INSTRUCTIONS TO FOLLOW: Return every line from the records below with the string "normal".

INPUT:

Start of Block

one-shot HSE06 on r2SCAN+rVV10 orbitals and geometries gives a free-standing (010) film of 4 cation layers cut from polar orthorhombic (Pca21) HfO2 (polar axis c, with 2 × (O replaced by 2 F) on each face per 26 Å² cell) (remark: this method missed its lab check; it may have no barrier to the lower form; only metastable; the k-mesh can miss a band edge) a bulk-based ionization potential (IP) of the surface with higher E_vac of 10.85 eV and an IP (bulk VBM, lower-vacuum-level side) of 8.54 eV.

one-shot HSE06 on r2SCAN+rVV10 orbitals and geometries predicts that a free-standing (101) slab of polar orthorhombic (Pca21) ZrO2 with 8 cation layers (polar axis along c, under -3% biaxial strain, 1 OH⁻ adsorbed on the positive surface and 1 H⁺ on the negative surface per 35 Å² cell) (remark: not checked against measurements; sensitive to the arrangement of H; the k-mesh can miss a band edge) has an ionization energy at the positive polar face of 6.80 eV, an ionization potential of the negatively polarized surface of 6.87 eV, an electron affinity of the positive polar surface of 1.75 eV, an electron affinity χ of the negatively poled surface of 1.83 eV and a calculated bandgap (counting any surface states) of 5.04 eV.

Simulation summary

- GaBN2 (space group P-6m2): rev-vdW-DF2 theoretical min. direct gap 1.778 eV
- chalcopyrite silver aluminum selenide (space group No. 122), +1% biaxial strain in the (001) plane: HSE06 theoretical min. direct gap 2.311 eV, strain energy 0.808 meV atom⁻¹, average in-plane normal stress (+ tensile, − compressive) 0.532 GPa [experimental value: unstrained AgAlSe2 (I-42d): band gap 2.55 eV]
- C2H7N3O2 (space group No. 2), -2.4% biaxial strain in the (010) plane: r2SCAN theoretical min. direct gap 4.080 eV
- Cd2ZnO2Cl2 (space group No. 12): HSE06 theoretical min. direct gap 3.152 eV
- MgZn3STe3 (space group No. 38), +2% uniaxial strain along [100]: AM05 theoretical min. direct gap 0.496 eV
- CdSnSi2O6 (space group No. 148): HSE06 theoretical min. direct gap 2.458 eV, hole effective mass (harmonic mean over directions) 0.733 m0
- In2Al2BP5 (space group Cm), +1.2% biaxial strain in the (010) plane: HSE06 theoretical min. direct gap 1.577 eV, strain energy 3.575 meV atom⁻¹, average in-plane normal stress (+ tensile, − compressive) 2.340 GPa
- Hg5Se4Te (space group R3m), +3% biaxial strain in the (0001) plane: SOGGA11 (remark: doubtful: the gap is so narrow that the bands may be crossed or inverted) theoretical min. direct gap 0.044 eV
- Ga4AlInN6 (space group No. 65), +0.8% uniaxial strain along [001]: HISS theoretical min. direct gap 3.547 eV, strain energy 0.503 meV atom⁻¹, σ (uniaxial, tension positive) 2.043 GPa
- Bi4Se7S (space group Cm), -2.4% uniaxial strain along [010]: r²SCAN+D3(BJ) theoretical min. direct gap 0.992 eV
- La4Ti3O12 (space group R-3), +1.6% biaxial strain in the (0001) plane, other dimensions held: mBJ theoretical min. direct gap 3.690 eV [experimental value: La4Ti3O12 (R-3): optical gap 3.9 eV (at an unstated temperature, from a diffuse-reflectance Tauc plot, on a powder)]
- AlSH (space group No. 1), on the lattice of GaSH: rev-vdW-DF2 theoretical min. direct gap 2.731 eV
- ScInPbCl6 (space group P312), +1.5% uniaxial strain along [0001]: WC theoretical min. direct gap 3.238 eV
- CsNaTa2O6 (space group No. 38): vdW-DF-C09 theoretical min. direct gap 2.442 eV
- tellurium trioxide (space group No. 40): MN12-SX theoretical min. direct gap 3.074 eV
- RuAsS (space group No. 4), on the lattice of RuAsSe: TM theoretical min. direct gap 1.141 eV
- Si2H6Cl5SeTa (space group No. 36): PBEsol0+SOC theoretical min. direct gap 4.250 eV
- YbSe (space group Pm-3m): HSE06 theoretical min. direct gap 0.723 eV
- CaSrTi2O6 (space group No. 121), at 4 GPa: HSE06 theoretical min. direct gap 3.742 eV
- KAgHgS2 (space group No. 12), +3% biaxial strain in the (010) plane, other dimensions held: HSE06 theoretical min. direct gap 1.175 eV, strain energy 4.897 meV atom⁻¹, average in-plane normal stress (+ tensile, − compressive) 0.959 GPa
- magnesium indium sulfide (space group No. 186), -1% uniaxial strain along [1-100]: HSE06@PBE theoretical min. direct gap 1.567 eV
- TeSe3O (space group No. 1), +1.5% biaxial strain in the (001) plane: PBEsol theoretical min. direct gap 1.190 eV
- Cs2SrSnGeSe4 (space group Cm): evGW0@r²SCAN theoretical min. direct gap 1.976 eV
- C4H10N4O2 (space group No. 2), at 4 GPa: HSE06+D3 theoretical min. direct gap 6.463 eV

{"compound": "AgHgSI", "space_group": "P212121", "system": "(010) surface, 7.6 Å film", "method": "PBEsol", "surface energy per unit area [J m-2]": 0.12}
{"compound": "C1 Hf2 Mg1", "space_group": "No. 166", "system": "(11-20) face, film thickness 8.1 Å", "method": "r2SCAN+SOC", "remark": "doubtful: it includes the strain energy of another functional's geometry", "surface energy per unit area [J m-2]": 2.20}
{"compound": "Ag1 Al3 Ti2", "space_group": "No. 65", "system": "(010) face, film thickness 12.4 Å", "method": "r²SCAN", "surface energy per unit area [J m-2]": 1.98}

End of Block

TASK SOLUTION:
- chalcopyrite silver aluminum selenide (space group No. 122), +1% biaxial strain in the (001) plane: HSE06 theoretical min. direct gap 2.311 eV, strain energy 0.808 meV atom⁻¹, average in-plane normal stress (+ tensile, − compressive) 0.532 GPa [experimental value: unstrained AgAlSe2 (I-42d): band gap 2.55 eV]
- In2Al2BP5 (space group Cm), +1.2% biaxial strain in the (010) plane: HSE06 theoretical min. direct gap 1.577 eV, strain energy 3.575 meV atom⁻¹, average in-plane normal stress (+ tensile, − compressive) 2.340 GPa
- KAgHgS2 (space group No. 12), +3% biaxial strain in the (010) plane, other dimensions held: HSE06 theoretical min. direct gap 1.175 eV, strain energy 4.897 meV atom⁻¹, average in-plane normal stress (+ tensile, − compressive) 0.959 GPa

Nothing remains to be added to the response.